▶ Task item: According to the call for papers on classics and reception, by what date must paper proposals be submitted?

▶ Provided text:
★ ★ ★ ★ ★
[MGSA-L] Classics and Reception at Brown

Amanatidou, Elissavet elsa_amanatidou at brown.edu
Wed Oct 19 07:13:33 PDT 2011

The following is a call for papers for an American Comparative
Literature Association (ACLA) seminar titled "'Preservation Amid the
Ruins of Time': Classics and Its Modern Contexts of Reception."

This year's American Comparative Literature Association conference
will be held at Brown University from March 29-April 1, 2012.

Paper proposals of 250 words or less are due by November 15, 2011.
Further information can be found at this web address: http://www.acla.org.


“Preservation Amid the Ruins of Time”: Classics and Its Modern
Contexts of Reception

Seminar Organizer(s):
Gregory Baker (Brown University), Philip Walsh (Washington College)

In Wahrheit und Methode (1960), Hans-Georg Gadamer asserted that the
‘classical’ “epitomizes a general characteristic of historical being:
preservation amid the ruins of time.” Central to Gadamer’s notion of
the classical was his belief that the persistent examination of Greek
and Roman antiquity had made the modern use of classical literature
intrinsically self-critical.  From the Renaissance onwards, the desire
to analyze the ancient world had cemented an understanding of the
classical as that which had been “raised above the vicissitudes of
changing times and changing tastes.”  Self-criticism in the reception
of antiquity forged in the very definition of the term, ‘classical’,
“something enduring…a kind of timeless present that is contemporaneous
with every other present.”

In this seminar, we invite participants to consider how the “timeless
present” of classical antiquity has acted upon modern literature and
history.  Is it true, as Gadamer claimed, that the ruins of Greece and
Rome remain a force in “every other present”?  Or has the classical
been irrevocably undermined in the early twenty-first century?  Since
the Renaissance, which aspects of the literary, religious and
political imagination have the classics penetrated?  For what
stylistic and philosophical ends has Greek and Roman literature been
employed or abused?  When has the appeal to antiquity strengthened—or
perhaps revoked—contemporary claims?  We welcome abstracts that deal
with the theory of classical reception, those that explore case
studies in reception history, and those which examine the place of
classics in the current crisis facing the liberal arts.
★ ★ ★ ★ ★
▶ Given records:
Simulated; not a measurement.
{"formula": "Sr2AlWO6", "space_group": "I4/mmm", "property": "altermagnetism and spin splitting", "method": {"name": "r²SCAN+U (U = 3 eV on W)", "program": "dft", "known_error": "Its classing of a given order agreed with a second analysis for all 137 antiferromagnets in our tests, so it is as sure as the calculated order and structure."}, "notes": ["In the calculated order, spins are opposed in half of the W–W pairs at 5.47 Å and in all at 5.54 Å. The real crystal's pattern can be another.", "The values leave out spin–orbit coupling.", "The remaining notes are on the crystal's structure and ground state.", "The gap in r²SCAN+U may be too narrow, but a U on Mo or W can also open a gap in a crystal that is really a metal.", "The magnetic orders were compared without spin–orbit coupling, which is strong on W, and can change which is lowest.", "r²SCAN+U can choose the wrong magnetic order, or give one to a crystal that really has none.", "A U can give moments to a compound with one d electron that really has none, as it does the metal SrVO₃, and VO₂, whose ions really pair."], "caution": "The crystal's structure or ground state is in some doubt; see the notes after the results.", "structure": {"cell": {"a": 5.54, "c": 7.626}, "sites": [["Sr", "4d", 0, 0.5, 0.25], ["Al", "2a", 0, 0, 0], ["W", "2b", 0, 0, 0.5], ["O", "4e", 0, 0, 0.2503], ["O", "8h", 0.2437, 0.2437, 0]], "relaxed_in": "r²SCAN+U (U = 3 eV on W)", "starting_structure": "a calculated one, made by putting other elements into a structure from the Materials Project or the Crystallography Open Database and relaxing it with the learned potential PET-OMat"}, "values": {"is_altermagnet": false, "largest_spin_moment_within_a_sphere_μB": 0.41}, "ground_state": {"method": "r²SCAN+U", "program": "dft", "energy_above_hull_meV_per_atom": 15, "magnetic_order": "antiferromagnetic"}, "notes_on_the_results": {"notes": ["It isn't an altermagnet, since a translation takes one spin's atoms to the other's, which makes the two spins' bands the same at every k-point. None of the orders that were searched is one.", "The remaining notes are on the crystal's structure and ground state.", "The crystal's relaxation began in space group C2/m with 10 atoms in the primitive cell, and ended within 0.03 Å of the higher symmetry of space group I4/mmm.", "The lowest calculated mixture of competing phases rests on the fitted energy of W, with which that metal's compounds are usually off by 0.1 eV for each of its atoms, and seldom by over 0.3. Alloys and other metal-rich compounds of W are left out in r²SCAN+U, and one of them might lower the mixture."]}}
★ ★ ★ ★ ★
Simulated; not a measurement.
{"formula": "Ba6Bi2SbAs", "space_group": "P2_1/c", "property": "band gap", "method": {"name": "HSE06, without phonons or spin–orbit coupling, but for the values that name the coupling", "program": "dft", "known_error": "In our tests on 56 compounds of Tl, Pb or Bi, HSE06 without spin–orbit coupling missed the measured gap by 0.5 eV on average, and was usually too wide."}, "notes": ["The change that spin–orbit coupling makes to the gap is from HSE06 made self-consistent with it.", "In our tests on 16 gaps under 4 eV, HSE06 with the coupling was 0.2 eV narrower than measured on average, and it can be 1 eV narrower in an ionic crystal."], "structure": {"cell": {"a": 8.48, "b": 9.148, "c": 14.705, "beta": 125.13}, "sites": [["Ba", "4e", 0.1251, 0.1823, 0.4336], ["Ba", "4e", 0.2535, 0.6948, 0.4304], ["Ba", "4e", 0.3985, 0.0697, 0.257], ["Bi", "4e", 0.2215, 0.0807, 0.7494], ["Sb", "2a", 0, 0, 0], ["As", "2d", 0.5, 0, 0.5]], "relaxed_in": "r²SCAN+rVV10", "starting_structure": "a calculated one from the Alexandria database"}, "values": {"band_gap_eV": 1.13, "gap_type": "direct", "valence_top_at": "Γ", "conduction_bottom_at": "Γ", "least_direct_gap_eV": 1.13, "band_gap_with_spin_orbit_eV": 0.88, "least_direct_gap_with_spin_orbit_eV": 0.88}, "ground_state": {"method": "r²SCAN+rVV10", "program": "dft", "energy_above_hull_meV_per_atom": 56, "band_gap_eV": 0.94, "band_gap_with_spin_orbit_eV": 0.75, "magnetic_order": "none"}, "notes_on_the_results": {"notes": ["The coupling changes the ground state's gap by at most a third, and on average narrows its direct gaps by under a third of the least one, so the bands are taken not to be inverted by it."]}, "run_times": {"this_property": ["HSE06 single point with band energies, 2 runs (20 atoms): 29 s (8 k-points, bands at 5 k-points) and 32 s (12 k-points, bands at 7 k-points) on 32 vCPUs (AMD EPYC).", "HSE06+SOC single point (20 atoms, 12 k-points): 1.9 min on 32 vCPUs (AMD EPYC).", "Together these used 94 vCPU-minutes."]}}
★ ★ ★ ★ ★
▶ The completed task: November 15, 2011